Obama’s budget would explode the national debt while increasing taxes. That’s the conclusion of the Congressional Budget Office, controlled by lawmakers who support Obama. “The President’s proposals would add $4.8 trillion to the national debt,” increasing “the cumulative deficit from 2010 to 2019 to $9.3 trillion.” The budget also adds $1.9 trillion in tax increases.
And the stimulus bill Obama claimed was needed to avert “disaster” and “irreversible decline“? It will shrink the economy over the long run, since its “increase in government debt is expected to displace or ‘crowd out’ . . . private capital.”
Obama yesterday praised the House for passing a bonus tax that would make some employees of healthy banks pay over 100 percent in taxes and legal obligations. (The administration is lying about when it became aware of the AIG bonuses, which it knew about for months, and shielded through language it slipped into the stimulus package to benefit AIG, which is a major donor to liberal politicians like Obama)
The CBO’s conclusion confirms its earlier findings that the stimulus package will cut wages and the size of the economy in the long run, despite costing $800 billion. The stimulus package also gutted welfare reform.
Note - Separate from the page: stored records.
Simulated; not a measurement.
{"formula": "BaEuAl4O8", "space_group": "P-31m", "property": "effective masses", "method": {"name": "r²SCAN without spin–orbit coupling or phonons, as the bare bands' conductivity masses, averaged over each edge's carriers at 300 K", "program": "The DFT code and BoltzTraP2 26.3.1", "known_error": "We have no test on magnets or on bands as narrow as its holes', whose masses depend strongly on the functional, and whose real carriers often hop as small polarons."}, "notes": ["A carrier's mass is the harmonic mean over directions.", "The distance to the next band is the least at one k-point, among the states within 0.1 eV of the edge.", "A density-of-states mass is that of one band with both spins which would hold as many carriers.", "Spin–orbit coupling on its heavy atoms can change the masses markedly.", "The moments are held in their order, which a real crystal may have lost at 300 K. Another order, even of nearly the same energy, can halve or double a heavy mass.", "Values are capped at 50 mₑ. A heavier mass is only rough, and the interpolation's noise can make it far too light.", "r²SCAN puts europium's filled 4f states too high, so the holes here may be theirs where a real crystal's aren't.", "The remaining notes are on the crystal's structure and ground state.", "r²SCAN can make the volume of a compound of divalent Eu 5% too small.", "r²SCAN puts europium's filled 4f states too high, so the real gap may be much wider than r²SCAN's.", "r²SCAN can choose the wrong magnetic order, or give one to a crystal that really has none."], "caution": "Some of these results are doubtful; see the notes after them.", "structure": {"cell": {"a": 5.274, "c": 7.881}, "sites": [["Ba", "1a", 0, 0, 0], ["Eu", "1b", 0, 0, 0.5], ["Al", "4h", "1/3", "2/3", 0.2218], ["O", "2c", "1/3", "2/3", 0], ["O", "6k", 0.3631, 0, 0.2877]], "relaxed_in": "r²SCAN", "starting_structure": "a calculated one, made by putting other elements into a structure from the Materials Project or the Crystallography Open Database and relaxing it with the learned potential PET-OMat"}, "values": {"electron_mass_mₑ": 0.42, "electron_masses_by_direction_mₑ": {"in the ab plane": 0.42, "along c": 0.41}, "electron_density_of_states_mass_mₑ": 0.26, "effective_density_of_conduction_states_at_300_K_per_cm3": 3.3e+18, "conduction_bottom_at": "Γ", "distance_to_the_next_conduction_band_of_its_spin_eV": 1.8, "distance_to_the_conduction_bottom_of_the_other_spin_eV": 0.15, "hole_mass_mₑ": "over 50", "hole_masses_by_direction_mₑ": {"in the ab plane": "over 50", "along c": "over 50"}, "hole_density_of_states_mass_mₑ": "over 50", "valence_top_at": "A", "distance_to_the_next_valence_band_of_its_spin_eV": 0.0, "distance_to_the_valence_top_of_the_other_spin_eV": "over 3"}, "ground_state": {"method": "r²SCAN", "program": "dft", "energy_above_hull_meV_per_atom": 17, "magnetic_order": "ferromagnetic", "kind_of_order_is_decided_in_this_method": false}, "notes_on_the_results": {"notes": ["The valence band comes within 0.02 eV of its top at Γ too.", "Holes, whose edge lies at A: 660 mₑ in the ab plane and 360 along c, with a harmonic mean of 510. Their band comes within 0.02 eV of that edge at Γ, where the gap counts as direct. Their density-of-states mass, that of one band with both spins which would hold as many carriers as all their valleys do, is 51 mₑ. Two bands of one spin meet at the edge, to within 5 meV. The other spin's edge lies about 4.95 eV lower.", "The gap of these bands, 0.15 eV, is well under HSE06's, 2.21, so their edges may be other states than the real ones, or have other shapes.", "The remaining notes are on the crystal's structure and ground state.", "The crystal lies 17 meV per atom above another structure of this formula, one built by analogy with a form of BaSrAl₄O₈, in space group Imm2.", "The magnetic order is undecided, since the lowest states are too close to rank with confidence.", "The gap depends on the order: in r²SCAN and on the same k-points, another state, with opposed spins and no net moment, has a gap that is 0.06 eV wider."]}, "run_times": {"this_property": ["r²SCAN single point with band energies, 6 runs (14 atoms, 192 k-points, spin-polarised): from 9 s (bands at 40 k-points) to 44 s (bands at 320 k-points) on 16 vCPUs, summing to 1.9 min.", "BoltzTraP2, band interpolation and Boltzmann transport (14 atoms, 9 bands, 129 irreducible k-points): 20 s on 4 vCPUs (AMD EPYC).", "Together these used 32 vCPU-minutes."]}}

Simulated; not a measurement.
{"formula": "PdCrO4", "space_group": "Cmmm", "property": "infrared spectrum", "method": {"name": "r²SCAN+U (U = 1 eV on Cr), from the harmonic vibrations at Γ and the Born charges, with those charges from Berry phases, and with the electronic permittivity in HSE06", "program": "dft", "known_error": "In our tests of r²SCAN on 200 measured infrared and Raman lines of 41 crystals, half of the frequencies were within 1.6% and nine in ten within 7%, soft ones worst, but no intensity was compared with a measurement; none of those tests was on a magnet or was in r²SCAN+U."}, "notes": ["By symmetry, the optical modes are 2Ag + 2B1g + B2g + B3g, seen in Raman spectra alone; and 3B1u + 3B2u + 3B3u, seen in infrared spectra alone.", "Only a few kinds of bond are examined in naming a mode's motion, so it may also stretch others.", "The lines are at their harmonic, transverse frequencies. Stability away from Γ wasn't calculated. Intensities are areas, averaged over directions and for a mole of the formula as it's written. A relative one has the largest as 100, and is null where symmetry forbids the line. Brackets give the direction of the field that is absorbed. Only the main shares of the kinetic energy are given.", "The remaining notes are on the crystal's structure and ground state.", "r²SCAN can choose the wrong magnetic order, or give one to a crystal that really has none."], "caution": "Some of these results are doubtful; see the notes after them.", "values": {"infrared_active_lines": 9, "strongest_line_cm-1": 687, "its_intensity_km_per_mol": 1913, "total_intensity_km_per_mol": 7618, "highest_polar_longitudinal_frequency_cm-1": 819, "lines": [{"frequency_cm-1": 120, "symmetry": "B1g", "relative_intensity": null, "raman_active": true, "kinetic_energy": "O 100%"}, {"frequency_cm-1": 204, "symmetry": "B1u (∥ c)", "relative_intensity": 4, "raman_active": false, "kinetic_energy": "Cr 62%, Pd 34%"}, {"frequency_cm-1": 316, "symmetry": "B2g", "relative_intensity": null, "raman_active": true, "kinetic_energy": "O 100%", "motion": "stretches Cr–O"}, {"frequency_cm-1": 319, "symmetry": "B2u (∥ b)", "relative_intensity": 86, "raman_active": false, "kinetic_energy": "Cr 76%, Pd 16%", "motion": "stretches Cr–O"}, {"frequency_cm-1": 327, "symmetry": "B2u (∥ b)", "relative_intensity": 11, "raman_active": false, "kinetic_energy": "O 76%, Pd 24%"}, {"frequency_cm-1": 329, "symmetry": "B3u (∥ a)", "relative_intensity": 0, "raman_active": false, "kinetic_energy": "O 67%, Cr 33%"}, {"frequency_cm-1": 368, "symmetry": "B3u (∥ a)", "relative_intensity": 2, "raman_active": false, "kinetic_energy": "Pd 47%, Cr 30%, O 23%"}, {"frequency_cm-1": 384, "symmetry": "B1g", "relative_intensity": null, "raman_active": true, "kinetic_energy": "O 100%"}, {"frequency_cm-1": 540, "symmetry": "B1u (∥ c)", "relative_intensity": 76, "raman_active": false, "kinetic_energy": "O 80%", "motion": "stretches Cr–O"}, {"frequency_cm-1": 577, "symmetry": "B3g", "relative_intensity": null, "raman_active": true, "kinetic_energy": "O 100%", "motion": "stretches Pd–O"}, {"frequency_cm-1": 611, "symmetry": "B3u (∥ a)", "relative_intensity": 99, "raman_active": false, "kinetic_energy": "O 81%", "motion": "stretches Pd–O and Cr–O"}, {"frequency_cm-1": 671, "symmetry": "B1u (∥ c)", "relative_intensity": 19, "raman_active": false, "kinetic_energy": "O 86%", "motion": "stretches Pd–O"}, {"frequency_cm-1": 684, "symmetry": "Ag", "relative_intensity": null, "raman_active": true, "kinetic_energy": "O 100%", "motion": "stretches Pd–O and Cr–O"}, {"frequency_cm-1": 687, "symmetry": "B2u (∥ b)", "relative_intensity": 100, "raman_active": false, "kinetic_energy": "O 87%", "motion": "stretches Pd–O and Cr–O"}, {"frequency_cm-1": 736, "symmetry": "Ag", "relative_intensity": null, "raman_active": true, "kinetic_energy": "O 100%", "motion": "stretches Pd–O and Cr–O"}]}, "structure": {"cell": {"a": 6.341, "b": 6.268, "c": 3.009}, "sites": [["Pd", "2a", 0, 0, 0], ["Cr", "2c", 0.5, 0, 0.5], ["O", "4g", 0.3127, 0, 0], ["O", "4j", 0, 0.2046, 0.5]], "relaxed_in": "r²SCAN", "starting_structure": "a calculated one, made by putting other elements into a structure from the Materials Project or the Crystallography Open Database and relaxing it with the learned potential PET-OMat"}, "ground_state": {"method": "r²SCAN", "program": "dft", "energy_above_hull_meV_per_atom": 37, "magnetic_order": "antiferromagnetic"}, "notes_on_the_results": {"notes": ["In r²SCAN the gap is under 0.3 eV, so the crystal was relaxed again in r²SCAN+U, with a U of 1 eV on Cr. These results are for that crystal, and the structure that is given is the one from which it began. The new cell is 0.2% larger, and its gap on the k-mesh is 0.36 eV. In our tests HSE06's electronic permittivity was 5% below the measured one in MnO, and 7 to 25% below PBEsol+U's in four oxides.", "The second strongest line, at 611 cm⁻¹, is 99% as strong as the strongest, so a small error could make them change places.", "The Born charges, as means over directions and each element's atoms, are 3.38 for Pd, 5.82 for Cr and −2.30 for O. A line's dipole needn't follow from the mean Born charges, since their principal values run from 2.07 to 4.41 for Pd, from 3.45 to 8.78 for Cr and from −4.14 to −0.39 for O.", "The remaining notes are on the crystal's structure and ground state.", "Another structure of this formula, one built by analogy with a form of NiCrO₄, in space group Cmcm, lies 15 meV per atom below the crystal.", "Without a U, the gap in r²SCAN of a compound with moments on an open d shell can be several times too narrow."]}, "run_times": {"this_property": ["r²SCAN+U single point, 12 runs (12 atoms, spin-polarised): from 10 s (36 k-points, light settings) to 34 s (288 k-points) on 4 vCPUs (Intel Xeon), summing to 3.7 min.", "r²SCAN+U search for the lowest filling of the orbitals, 2 runs (12 atoms, 32 k-points, spin-polarised, light settings): 12 to 26 s each on 4 vCPUs (Intel Xeon).", "r²SCAN+U relaxation (12 atoms, 150 k-points, spin-polarised, 5 steps): 10 s on 16 vCPUs (Intel Xeon).", "r²SCAN+U single point with band energies, 2 runs (12 atoms, 300 k-points, spin-polarised): 14 s (bands at 15 k-points) and 17 s (bands at 154 k-points) on 16 vCPUs (Intel Xeon).", "r²SCAN+U finite-difference Γ-point phonons with their ground state (12 atoms, 300 k-points, spin-polarised): 5.7 min on 16 vCPUs (Intel Xeon).", "r²SCAN+U single point with Berry-phase polarisation, 11 runs (12 atoms, 486 k-points, spin-polarised): 10 to 75 s each on 16 vCPUs (Intel Xeon), summing to 7.1 min.", "HSE06 single point (12 atoms, 72 k-points, spin-polarised): 19 min on 16 vCPUs (Intel Xeon).", "HSE06 DFPT permittivity and Born charges with their ground state (12 atoms, 72 k-points, further k-points of its own for the field's response, spin-polarised): 10 min on 32 vCPUs (Intel Xeon).", "Together these used 14 vCPU-hours."]}}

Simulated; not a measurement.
{"formula": "Ti3SIBr6", "space_group": "P3m1", "property": "effective masses", "method": {"name": "r²SCAN+U+rVV10 without spin–orbit coupling or phonons, as the bare bands' conductivity masses, averaged over each edge's carriers at 300 K", "program": "The DFT code and BoltzTraP2 26.3.1"}, "notes": ["A carrier's mass is the harmonic mean over directions.", "The distance to the next band is the least at one k-point, among the states within 0.1 eV of the edge.", "The masses are averaged over magnetic domains.", "A density-of-states mass is that of one band with both spins which would hold as many carriers.", "The moments are held in their order, which a real crystal may have lost at 300 K. Another order, even of nearly the same energy, can halve or double a heavy mass.", "These masses can depend strongly on the U, and with the same U two codes differed by a quarter in one of our tests. Real carriers in such a crystal may hop as small polarons, which are left out.", "The remaining notes are on the crystal's structure and ground state.", "In our tests on five chlorides and bromides, the gap in r²SCAN with a U was up to 1.5 eV too narrow.", "r²SCAN+U+rVV10 can choose the wrong magnetic order, or give one to a crystal that really has none.", "A U can give moments to a compound with one d electron that really has none, as it does the metal SrVO₃, and VO₂, whose ions really pair."], "caution": "Some of these results are doubtful; see the notes after them.", "values": {"electron_mass_mₑ": 2.8, "electron_masses_by_direction_mₑ": {"in the ab plane": 2.0, "along c": 17}, "electron_density_of_states_mass_mₑ": 2.1, "effective_density_of_conduction_states_at_300_K_per_cm3": 7.7e+19, "conduction_bottom_at": "A", "distance_to_the_next_conduction_band_of_its_spin_eV": 0.23, "distance_to_the_conduction_bottom_of_the_other_spin_eV": 0.7, "hole_mass_mₑ": 4.5, "hole_masses_by_direction_mₑ": {"in the ab plane": 4.7, "along c": 4.3}, "hole_density_of_states_mass_mₑ": 5.0, "effective_density_of_valence_states_at_300_K_per_cm3": 2.8e+20, "valence_top_at": "M", "distance_to_the_next_valence_band_of_its_spin_eV": 0.05, "distance_to_the_valence_top_of_the_other_spin_eV": 1.02}, "structure": {"cell": {"a": 7.509, "c": 6.3}, "sites": [["Ti", "3d", 0.1571, 0.8429, 0], ["S", "1a", 0, 0, 0.2061], ["I", "1b", "1/3", "2/3", 0.7192], ["Br", "3d", 0.4966, 0.5034, 0.2202], ["Br", "3d", 0.8386, 0.1614, 0.7525]], "relaxed_in": "r²SCAN+U+rVV10 (U = 1.4 eV on Ti)", "starting_structure": "a calculated one, made by putting other elements into a structure from the Materials Project or the Crystallography Open Database and relaxing it with the learned potential PET-OMat"}, "ground_state": {"method": "r²SCAN+U+rVV10", "program": "dft", "energy_above_hull_meV_per_atom": 24, "magnetic_order": "ferromagnetic", "kind_of_order_is_decided_in_this_method": false}, "notes_on_the_results": {"notes": ["HSE06 puts the valence top at K, so the holes' masses may differ from these.", "The remaining notes are on the crystal's structure and ground state.", "The magnetic order is undecided, since an order that lay near or below parallel spins in rougher runs has no final run on this structure.", "Relaxing the crystal in its magnetic order failed or led to another order, so its structure is not its own minimum.", "A distortion to a lower symmetry shifts atoms by up to 0.01 Å, which is averaged out in the structure that is given."], "on_the_method": {"known_error": "We have no test on magnets or on bands as narrow as its holes', whose masses depend strongly on the functional and the U, and whose real carriers often hop as small polarons."}}, "run_times": {"this_property": ["r²SCAN+U+rVV10 single point with band energies, 5 runs (11 atoms, 150 k-points, spin-polarised): from 22 s (bands at 76 k-points) to 2.5 min (bands at 110 k-points) on 16 vCPUs, summing to 5.6 min.", "BoltzTraP2, band interpolation and Boltzmann transport (11 atoms, 6 bands, 444 irreducible k-points): 10 s on 4 vCPUs (AMD EPYC).", "Together these used 90 vCPU-minutes."]}}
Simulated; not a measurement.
{"formula": "Ti2Co3In", "space_group": "P-3m1", "property": "orbital make-up of the electronic states", "method": {"name": "r²SCAN, with Löwdin's projections of the states", "program": "our DFT code", "known_error": "In our tests on 61 crystals, our DFT code and VASP agreed within 0.05 eV on a centre and 1 point on a share nine times in ten, but another choice of orbitals often changes a share by 10 to 60% of itself, and typically moves a centre by 0.1 eV, or by 0.3 for an early metal's d and 0.7 for a metal's p."}, "notes": ["Our DFT code projects the states on free atoms' orbitals, made orthogonal by Löwdin's method, and our own script averages over energy, so counts and shares are approximate.", "A shell's centre is the mean energy of the middle 80% of its filled states, over all its element's atoms, and its marks are the means around their 10% and 90% points. Its count includes its share of the bonds, so a formally empty shell has one too.", "Energies are from the Fermi level, and states are counted down to −12 eV, or −17 for Ti 3d, In 5s and In 5p. A shell may have gaps between its marks, so its centre is a mean and needn't be a level. Weight in a distant band can pull a mark far out, and the centre too.", "Densities of states are of both spins, and are converged to about 5%, except beside narrow peaks and in dips. Those at the Fermi level are averaged over about 0.1 eV, so beside a steep edge they take in its tail.", "The rest of the states lies in shells that aren't named, such as most elements' outer s, or in no orbital, as between the atoms. Most metals' empty p shells aren't projected on, so their neighbours' counts and shares take in part of that weight.", "These states are calculated without spin–orbit coupling, which would split In 5p.", "The remaining notes are on the crystal's structure and ground state.", "r²SCAN puts the magnetic metals Cr, Fe and Co too low in energy beside many of their compounds, so one that has been made can seem unstable, most of all where that element is among its competing phases.", "r²SCAN can give a metal moments that are too large, or that the real one lacks, and can choose the wrong order."], "caution": "The crystal's structure or ground state is in some doubt; see the notes after the results.", "structure": {"cell": {"a": 4.252, "c": 10.496}, "sites": [["Ti", "1a", 0, 0, 0], ["Ti", "1b", 0, 0, 0.5], ["Ti", "2d", "1/3", "2/3", 0.1697], ["Co", "2c", 0, 0, 0.237], ["Co", "2d", "1/3", "2/3", 0.418], ["Co", "2d", "1/3", "2/3", 0.9262], ["In", "2d", "1/3", "2/3", 0.6684]], "relaxed_in": "r²SCAN", "starting_structure": "a guess, made by putting other elements into another crystal's structure, and relaxing or resizing it with learned potentials"}, "values": {"filled_shells": {"Ti 3d": {"electrons_per_atom": 2.9, "centre_eV": -2.13, "lower_mark_eV": -4.1, "upper_mark_eV": -0.6}, "Co 3d": {"electrons_per_atom": 7.9, "centre_eV": -2.04, "lower_mark_eV": -3.5, "upper_mark_eV": -0.8}, "In 5s": {"electrons_per_atom": 1.2, "centre_eV": -6.76, "lower_mark_eV": -8.5, "upper_mark_eV": -3.0}, "In 5p": {"electrons_per_atom": 2.8, "centre_eV": -3.21, "lower_mark_eV": -5.6, "upper_mark_eV": -0.7}}, "states_at_the_fermi_level_per_eV_per_atom": 0.35, "mean_states_per_eV_per_atom_in_ranges_from_the_fermi_level": {"−1.5 to 0 eV": 1.11, "−0.3 to 0 eV": 0.43, "0 to 0.3 eV": 0.28, "0 to 1.5 eV": 0.75}, "shares_at_the_fermi_level_percent": {"Ti 3d": 44, "Co 3d": 30, "In 5p": 14, "In 5s": 1, "the rest": 12}, "states_at_the_fermi_level_per_eV_per_atom_of_its_element": {"Ti 3d": 0.46, "Co 3d": 0.21, "In 5s": 0.013, "In 5p": 0.29}}, "ground_state": {"method": "r²SCAN", "program": "our DFT code", "energy_above_hull_meV_per_atom": 12, "magnetic_order": "ferromagnetic", "kind_of_order_is_decided_in_this_method": false}, "notes_on_the_results": {"notes": ["Within 1.5 eV of the Fermi level the density of states, per eV and atom and averaged over about 0.1 eV, is highest (2.03) at the upper end of that range. Within 1.5 eV of the Fermi level it is lowest (0.25) at +0.25 eV.", "The remaining notes are on the crystal's structure and ground state.", "Learned potentials relaxed some other structures of this formula and put them higher, and DFT didn't calculate them, so one may still be lower.", "The magnetic order is undecided, since the lowest states are too close to rank with confidence."]}, "run_times": {"this_property": ["Our DFT code, r²SCAN single point with density of states (12 atoms, 400 k-points, 2,268-point k-mesh for the density of states, spin-polarised): 67 s on 16 vCPUs (AMD EPYC)."]}}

Despite Obama’s praise for the economically-destructive bonus-tax bill, his language was so vague and weaselly that both proponents and opponents of the bill, in wishful thinking, expressed the belief that he agreed with them. Supporters of the bill took his praise at face value; opponents thought his remarks were simply catering to public outrage, which has led to “threats of violence” against AIG employees. Public outrage over AIG may have peaked, judging by blog comment threads.